* [WORK INSTRUCTION]:
Please return only the lines from the one holding "CuAu-ordered Ga₀.₅Al₀.₅As in" through the one holding "Al₃Sc (L12, Cu3Au", exactly as they appear in the records below, both ends included.

* [DATA UNDER STUDY]:
H_i near the a-HfO₂/a-SiO₂ interface, 4.0 Å into the amorphous HfO2 from interface 2, bonded to 1 O at charge +1, bonded to 3 Hf at charge -1 | HISS (remark: one site in one model; the H stays a proton, with its electrons on the stack's own atoms; not converged with the cell's size; its depth differs with its charge; the same calculation in HSE06 missed its lab check) | effective correlation energy U_eff at charge state 0 -2.03 eV
H interstitial in amorphous In-Ga-Zn-O (In:Ga:Zn = 3:1:2), Fermi level at the conduction band minimum, against ½H2 | HSE06 (relaxed in HSE06) (remark: a learned potential made the glass; not checked against measurements; some of its traps are shallow in r2SCAN, and may ionise in a larger cell) | site-to-site standard deviation of the formation energy in charge state -1 0.49 eV
SiO₂ on (112̄0)-oriented SiC (4H polytype), O atom (bonded to 2 Si at 1.61 Å with an angle of 144°; 4.6 Å from the defect's centre; 4.7 Å into the amorphous SiO2 from the interface) at an O vacancy (charge 0; 4.0 Å into the amorphous SiO2 from the interface) in a stack | r²SCAN ΔSCF on HSE06 geometries (remark: atoms' shifts narrowly missed their lab check; one small model of the interface) | O 1s core-level shift relative to the same atom in the defect-free structure -0.02 eV
gas-phase dissociative electron attachment e⁻ + GeMe3(SiH3) → GeMe3 + SiH3⁻ | r²SCAN-D4//ωB97X-D3(BJ) (remark: not checked against measurements) | thermochemical threshold at 0 K 1.69 eV
non-crystalline Hf₂Si₂O₅N₂, reaction Hf-N + H2O → Hf-OH + H-N of one molecule with one Hf-N bond, at one 2.08 Å bond picked as typical, with the attacked Hf bonded to 5 O and 2 N, and the leaving N to 1 Si and 2 Hf at angles of 106° and 122° to the bond | r²SCAN+rVV10 (remark: this method missed its lab check on reaction energies; a learned potential made the glass; other bonds change too; the search is unsure in glasses with a metal; the attacked bond doesn't fully break) | net reaction energy E_rxn (reference: molecule in vacuum and empty glass matrix, negative values favorable) 0.17 eV
amorphous In-Ga-Zn-O (In:Ga:Zn = 2:2:1), O atom (bonded to 3 In and 1 Ga at 1.83 to 2.61 Å), defect-free, quenched sample 4 | r²SCAN (remark: such values missed their lab check; a learned potential made the glass; the sign means little, as η is near 1) | ¹⁷O quadrupole coupling constant (C_Q) -2.71 MHz | quadrupolar asymmetry parameter ηQ 0.99
bond scission of adsorbed Mo(C₂H₅)F that gives Mo(C₂H₅)* and F* on molybdenum (110) | RPBE//rev-vdW-DF2 | Ea from the adsorbed reactant 0.69 eV
CuAu-ordered Ga₀.₅Al₀.₅As in P4̄m2, #115, Zn_Al defect, an ordered alloy | DD-RSH-CAM | r_min(Zn–As), charge state q = 0 2.45 Å | off-center displacement of Zn (charge state 0) 0.02 Å | r_min(Zn–As), charge state q = -1 2.46 Å | off-center displacement of Zn (charge state -1) 0.01 Å
bare Ru(0001) slab, (2,4-dimethylpentadienyl)(ethylcyclopentadienyl)ruthenium adsorbed on a full inhibitor layer of pyridine (bound by pyridine → pyridine*; 2.5 per nm²), 1.57 nm² cell, gas at 10 Pa | transition-state theory on optB88-vdW//r²SCAN+rVV10 (remark: not checked against measurements; with estimated vibrations) | log10 of the equilibrium site occupancy (fraction of sites) by the intact molecule at 250 °C, neglecting reactions -6.3
Al₃Sc (L12, Cu3Au structure type), Σ5 (310)[001] symmetric tilt GB, Ti on Sc site, one solute atom per 1.06 nm² | RPBE (remark: not checked against measurements) | Rice-Wang ΔW_sep per solute, most favorable free-surface site on either side of the fracture (< 0 embrittling) 0.11 eV
Ni(PF₃)₄ adsorbed on δ-Ni₂Si(100) (b < a < c setting) with Ni termination | rev-vdW-DF2 (remark: some starts fell apart, so it may be short-lived) | adsorption-induced change in zero-point energy 0.01 eV | Bader charge on the adsorbate (net) -0.12 e | ΔΦ (after minus before adsorption) at one adsorbate per 1.57 nm² -0.19 eV | highest harmonic vibrational frequency of the adsorbate 880 cm^-1
Si–Br bond cleavage by F⁻ in SiH₂(SiH₃)–Br (a cluster model of halogen-etched silicon) in aqueous solution, 3 further explicit waters, etchant at 1 mol/L, associative path | PBE0-D3(BJ)/SMD//B3LYP-D4 (remark: this method missed its lab check; no saddle was found, so a constrained structure stands in for it) | free energy of the Si–F bond-forming transition state TS1 relative to the isolated reactants at 25 °C 32.7 kJ/mol | free energy of the second transition state (Si–Br bond breaking) relative to the isolated reactants at 25 °C 1.2 kJ/mol
gaseous WO⁻, quartet, anion of: tungsten monoxide | B2GP-PLYP-D3(BJ)//ωB97X-D3(BJ) (remark: the doublet is spin-contaminated, so the true gap may differ much) | doublet–quartet electronic energy gap (ED − EQ) 0.33 eV
Ni(CH₃CH(CH₃)NC(CH₂)NCH(CH₃)CH₃)/NiSi₂(111) (Si-terminated) | RPBE//rev-vdW-DF2 (remark: the same calculation in rev-vdW-DF2 missed its lab check) | energy of formation from Ni(s), CH₄(g), NH₃(g) and H₂(g) 8.74 eV
unmodified Cu₂O (111) surface, ordered monolayer of the thiol C11H24OS (R-SH → RS* + H*, R = 11-hydroxyundecyl, H* on a surface anion), 4.84 molecules per nm², 3 per cell | rev-vdW-DF2 (remark: this kind of calculation missed its lab check; such changes were mostly too negative; a non-stoichiometric surface may be more stable; the molecules pull a cation off the surface, and may etch it) | coating-induced vacuum level shift without band bending -0.60 eV
two-atom system of uncharged In and Hg in free space, lowest electronic state found, relative to the separate atoms | scalar-relativistic MP2 (remark: not checked against measurements) | interaction energy ΔE_int at 0.9 Å 519.2 eV | interaction energy ΔE_int at 1 Å 332.1 eV | interaction energy ΔE_int at 1.1 Å 216.5 eV | interaction energy ΔE_int at 1.2 Å 142.7 eV | interaction energy ΔE_int at 1.3 Å 93.12 eV | interaction energy ΔE_int at 1.4 Å 60.95 eV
PbTiO3 with the perovskite structure, (001) epilayer, 0% equibiaxial strain, Amm2, pseudocubic axes chosen so that a ≤ b by DFT-LDA (remark: not checked against measurements; the cell is polar, so this may be a frozen ferroelectric's response) -> ionic polarization P_ion (nominal charges) 40.3 μC cm⁻²
rutile TiO2 supercell (16 formula units) containing 1 oxygen vacancy and 1 Pb substituting for Ti, lowest-energy config. found, stress = 0, SG Cm, ideal rutile axes, a ≤ b by DFT (PBEsol) (remark: not checked against measurements; the rutile cell is partly reconstructed; the rutile cell can't hold a distortion that may lower it; the cell is polar, so this may be a frozen ferroelectric's response; undoped rutile TiO2 comes out much too soft; includes local shifts around the defects) -> ionic polarization P_ion (nominal charges) 11.9 μC cm⁻²
rutile TiO2 supercell (8 formula units) containing 1 oxygen vacancy and 1 Mg substituting for Ti, most energetically favorable configuration examined, (110) film with -2% biaxial misfit strain, symmetry Cm, ideal rutile parent-cell axes a ≤ b by DFT-LDA (remark: not checked against measurements; for one orientation of the dopants; the cell is polar, so this may be a frozen ferroelectric's response; undoped rutile TiO2 comes out much too soft; includes local shifts around the defects) -> ionic polarization P_ion (nominal charges) 15.8 μC cm⁻²
CaTiO3 with the perovskite structure, pseudomorphic (001) layer, equibiaxial strain +1%, crystal symmetry P1, pseudocubic axis convention a ≤ b by r2SCAN+rVV10 (remark: not checked against measurements; functionals disagree on how polar it is; the cell is polar, so this may be a frozen ferroelectric's response) -> ionic polarization P_ion (nominal charges) 11.0 μC cm⁻²
perovskite SrHfO3 with 1 Al for Hf and 1 interstitial H in 8 formula units, lowest arrangement found, stress-free, space group P1, pseudocubic axes a ≤ b ≤ c by DFT (PBEsol) (remark: not checked against measurements; the cell is polar, so this may be a frozen ferroelectric's response; includes local shifts around the defects) -> ionic polarization P_ion (nominal charges) 2.6 μC cm⁻²
rutile cell of 8 TiO2 formula units in which zirconium replaces 4 of the titanium atoms, single stress-free SQS cell, Cm, axes as in undistorted rutile, a ≤ b by r2SCAN+rVV10 (remark: not checked against measurements; the cell is polar, so this may be a frozen ferroelectric's response; its symmetry isn't settled; undoped rutile TiO2 comes out much too soft; includes local shifts around the defects) -> ionic polarization P_ion (nominal charges) 8.7 μC cm⁻²
perovskite SrTiO3 with 1 Sc for Ti and 1 Nb for Ti in 8 formula units, lowest arrangement found, stress-free, space group Cm, pseudocubic axes a ≤ b ≤ c by DFT-LDA (remark: not checked against measurements; functionals give different space groups; the cell is polar, so this may be a frozen ferroelectric's response; omits the quantum motion that keeps real SrTiO3 non-polar; includes local shifts around the defects) -> ionic polarization P_ion (nominal charges) 7.6 μC cm⁻²
rutile TiO2, (100) film strained 50% of the way to the lattice of MoO2, space group Pnnm, the ideal rutile cell's axes by DFT-LDA (remark: not checked against measurements; undoped rutile TiO2 comes out much too soft) -> ionic polarization P_ion (nominal charges) 0.0 μC cm⁻²
8-formula-unit anatase TiO2 cell containing 1 In_Ti and 1 Cl_O, most stable configuration found, fully relaxed cell, P1 symmetry, ideal anatase axes with a ≤ b by DFT-LDA (remark: not checked against measurements; functionals give different forms of the anatase cell; functionals disagree on how polar it is; the cell is polar, so this may be a frozen ferroelectric's response; one mode may be slightly unstable; includes local shifts around the defects) -> ionic polarization P_ion (nominal charges) 8.8 μC cm⁻²
SrTiO3 with the perovskite structure, (110) film at -2% biaxial strain, space group Imm2, pseudocubic axes a ≤ b by r2SCAN+rVV10 (remark: not checked against measurements; functionals disagree on whether it's polar; the cell is polar, so this may be a frozen ferroelectric's response; omits the quantum motion that keeps real SrTiO3 non-polar) -> ionic polarization P_ion (nominal charges) 3.2 μC cm⁻²
superlattice of alternating (111) layers of perovskite SrTiO3 and LaScO3, 3/1 cation-plane stacking, zero stress, P1 symmetry, pseudocubic a ≤ b ≤ c by DFT-LDA (remark: not checked against measurements; the cell is polar, so this may be a frozen ferroelectric's response; omits the quantum motion that keeps real SrTiO3 non-polar) -> ionic polarization P_ion (nominal charges) 6.3 μC cm⁻²
NaTaO3 with the perovskite structure, (001) film at -3% biaxial strain, space group Pna21, pseudocubic axes a ≤ b by r2SCAN+rVV10 (remark: not checked against measurements; the cell is polar, so this may be a frozen ferroelectric's response; the soft mode is very sensitive to the pseudopotentials) -> ionic polarization P_ion (nominal charges) 11.2 μC cm⁻²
DFT results

| compound | symmetry | theory | remark | result | experiment |
|---|---|---|---|---|---|
| CrCo2Ni | R-3m | r2SCAN | - | volume 11.1 Å³ per atom | - |
| herbertsmithite (Cu$_{3}$Zn(OH)$_{6}$Cl$_{2}$) | - | r²SCAN+U | - | principal component of the electric field gradient at the copper site -15.8 ×10²¹ V/m²; Cu-site field-gradient asymmetry parameter 0.10; magnitude of C$_{Q}$(Cu) 84.3 MHz; frequency of the uppermost Cu NQR line 42.2 MHz; principal component of the electric field gradient at the zinc site -3.34 ×10²¹ V/m²; Zn-site field-gradient asymmetry parameter 0.05 | - |
| Na3Tm2BiSe6 | C2/m | r²SCAN+rVV10 | 4f levels left out | calculated electronic band gap 2.87 eV | - |
| Li$_{11}$Nb$_{12}$O$_{36}$ | P1, no. 1 | r2SCAN | - | C$_{11}$ 192 GPa; C$_{12}$ 71.7 GPa; C$_{13}$ 51.2 GPa; C$_{22}$ 227 GPa; C$_{23}$ 70.1 GPa; C$_{33}$ 198 GPa | - |
| La$_{2}$Rh$_{2}$AsPO$_{2}$ | P4mm, no. 99 | r2SCAN | - | principal component of the electric field gradient at the phosphorus site -2.36 ×10²¹ V/m²; P-site field-gradient asymmetry parameter 0.00; principal component of the electric field gradient at the oxygen site 0.96 ×10²¹ V/m²; O-site field-gradient asymmetry parameter 0.07; magnitude of C$_{Q}$(O) 0.592 MHz; frequency of the uppermost O NQR line 0.177 MHz | - |
| CsLiNbF6 | P312 | r2SCAN | - | total magnetic moment per atom 0.11 μB/atom | - |
| Sr2CaWO6 | C2/m | r2SCAN | - | calculated E$_{g}$^dir (with SOC) 3.52 eV | Sr2CaWO6 (P21/c): optical gap 3.6 eV (at room temperature, from the onset of optical absorption) |
| Sr$_{2}$EuV$_{2}$O$_{8}$ | R-3m, no. 166 | r2SCAN | - | ⟨V$_{Bader}$⟩(Sr) 16.1 Å3; ⟨V$_{Bader}$⟩(Eu) 18.2 Å3; ⟨V$_{Bader}$⟩(V) 7.3 Å3; ⟨V$_{Bader}$⟩(O) 14.6 Å3 | - |
| MnRh4CuAl2 | P4/mmm | r2SCAN | - | Mn 3d electron count per atom (filled states) 5.5; manganese 3d band centre (filled states only, Fermi level at zero) -2.87 eV; Rh 4d electron count per atom (filled states) 8.5; rhodium 4d band centre (filled states only, Fermi level at zero) -2.66 eV; Cu 3d electron count per atom (filled states) 9.7; copper 3d band centre (filled states only, Fermi level at zero) -2.37 eV | - |
| Hf$_{2}$Ni$_{9}$Ge | P4/mmm, no. 123 | r2SCAN | - | bulk modulus B$_{0}$ 203 GPa | - |
| RuIn$_{3}$ | P4$_{2}$/mnm, no. 136 | r2SCAN | - | heat of formation -0.24 eV per atom | - |
| NbV$_{2}$Pt$_{8}$ | C2/m, no. 12 | r2SCAN | - | Nb 4d partial density of states at the Fermi level per eV per Nb atom 0.59; V 3d partial density of states at the Fermi level per eV per V atom 1.72; Pt 5d partial density of states at the Fermi level per eV per Pt atom 0.47 | - |
| Ba$_{2}$In$_{2}$Sn$_{3}$ | C2/m, no. 12 | r2SCAN | - | calculated electronic band gap 0.00 eV | - |
| Mg$_{4}$Ga$_{2}$Al$_{5}$ | P2/m, no. 10 | r2SCAN | - | unscreened plasma frequency 7.45 eV; root-mean-square Fermi velocity 10.2 ×10⁵ m/s; ρλ 9.62 ×10⁻¹⁶ Ω m²; smallest principal plasma frequency 7.13 eV; Drude plasma energy (maximum over directions) 7.63 eV; ρ$_{0λ}$ along the best axis 9.08 ×10⁻¹⁶ Ω m² | - |
| LiLu(CN$_{2}$)$_{2}$ | Pbcn, no. 60 | HSE06 | - | calculated min. direct gap 4.95 eV; calculated E$_{gap}$ with SO coupling 4.89 eV | - |
| La$_{3}$Ni$_{2}$PdSn$_{3}$ | P-62m, no. 189 | r2SCAN | - | DOS at E$_{F}$ 0.30 per eV per atom | - |
| Ba2PtHfO6 | Fm-3m | r2SCAN | - | O 2p electron count per atom (filled states) 5.1; occupied O 2p band centre relative to the VBM -2.89 eV | - |
| Mg3NiIn | Pmma | r2SCAN | - | unscreened plasma frequency 5.11 eV; root-mean-square Fermi velocity 7.59 ×10⁵ m/s; ρλ 15.5 ×10⁻¹⁶ Ω m²; smallest principal plasma frequency 4.32 eV; Drude plasma energy (maximum over directions) 5.51 eV; ρ$_{0λ}$ along the best axis 13.7 ×10⁻¹⁶ Ω m² | - |
| V$_{3}$Cr$_{3}$Mn$_{2}$ | Pmmm, no. 47 | r2SCAN | - | interband ε$_{2}$ at 3 eV 25; interband ε$_{2}$ at 5 eV 12 | - |
| AgCu$_{2}$SnTe$_{4}$ | I-42m, no. 121 | r²SCAN+rVV10 | - | DOS at E$_{F}$ 0.45 per eV per atom | - |
| Ca$_{3}$Pm$_{2}$UAs$_{6}$ | C2/m, no. 12 | r²SCAN+rVV10 | - | hole eff. mass (13° from bc-plane normal) 0.59 m₀; hole effective mass along [010] 1.2 m₀; m$_{h}$* (13° from c) 1.6 m₀ | - |
| CmCr$_{2}$B$_{6}$ | Immm, no. 71 | r2SCAN | - | CIELAB lightness 74; colour parameter a* 1; yellowness (b*) 2; chroma (C*$_{ab}$) 2 | - |
| YAuGa | P-6m2, no. 187 | r2SCAN | - | bare conduction-electron plasma energy E$_{p}$ 3.93 eV; lowest unscreened intraband plasma energy over electric-field directions 3.72 eV; energy of the lowest-lying plasmon 12.79 eV; solar absorptance of an opaque sample 45 %; visible light transmittance of a 10 nm film 29 %; width of the photon-energy range with hyperbolic dispersion 0.00 eV | - |
| AgPb(BF$_{4}$)F$_{2}$ | P1, no. 1 | r²SCAN+rVV10 | - | distance between the nearest boron and fluorine atoms 1.39 Å; distance between the nearest silver and fluorine atoms 2.22 Å; distance between the nearest lead and fluorine atoms 2.33 Å | - |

* [OUTPUT FOR THIS EXERCISE]:
CuAu-ordered Ga₀.₅Al₀.₅As in P4̄m2, #115, Zn_Al defect, an ordered alloy | DD-RSH-CAM | r_min(Zn–As), charge state q = 0 2.45 Å | off-center displacement of Zn (charge state 0) 0.02 Å | r_min(Zn–As), charge state q = -1 2.46 Å | off-center displacement of Zn (charge state -1) 0.01 Å
bare Ru(0001) slab, (2,4-dimethylpentadienyl)(ethylcyclopentadienyl)ruthenium adsorbed on a full inhibitor layer of pyridine (bound by pyridine → pyridine*; 2.5 per nm²), 1.57 nm² cell, gas at 10 Pa | transition-state theory on optB88-vdW//r²SCAN+rVV10 (remark: not checked against measurements; with estimated vibrations) | log10 of the equilibrium site occupancy (fraction of sites) by the intact molecule at 250 °C, neglecting reactions -6.3
Al₃Sc (L12, Cu3Au structure type), Σ5 (310)[001] symmetric tilt GB, Ti on Sc site, one solute atom per 1.06 nm² | RPBE (remark: not checked against measurements) | Rice-Wang ΔW_sep per solute, most favorable free-surface site on either side of the fracture (< 0 embrittling) 0.11 eV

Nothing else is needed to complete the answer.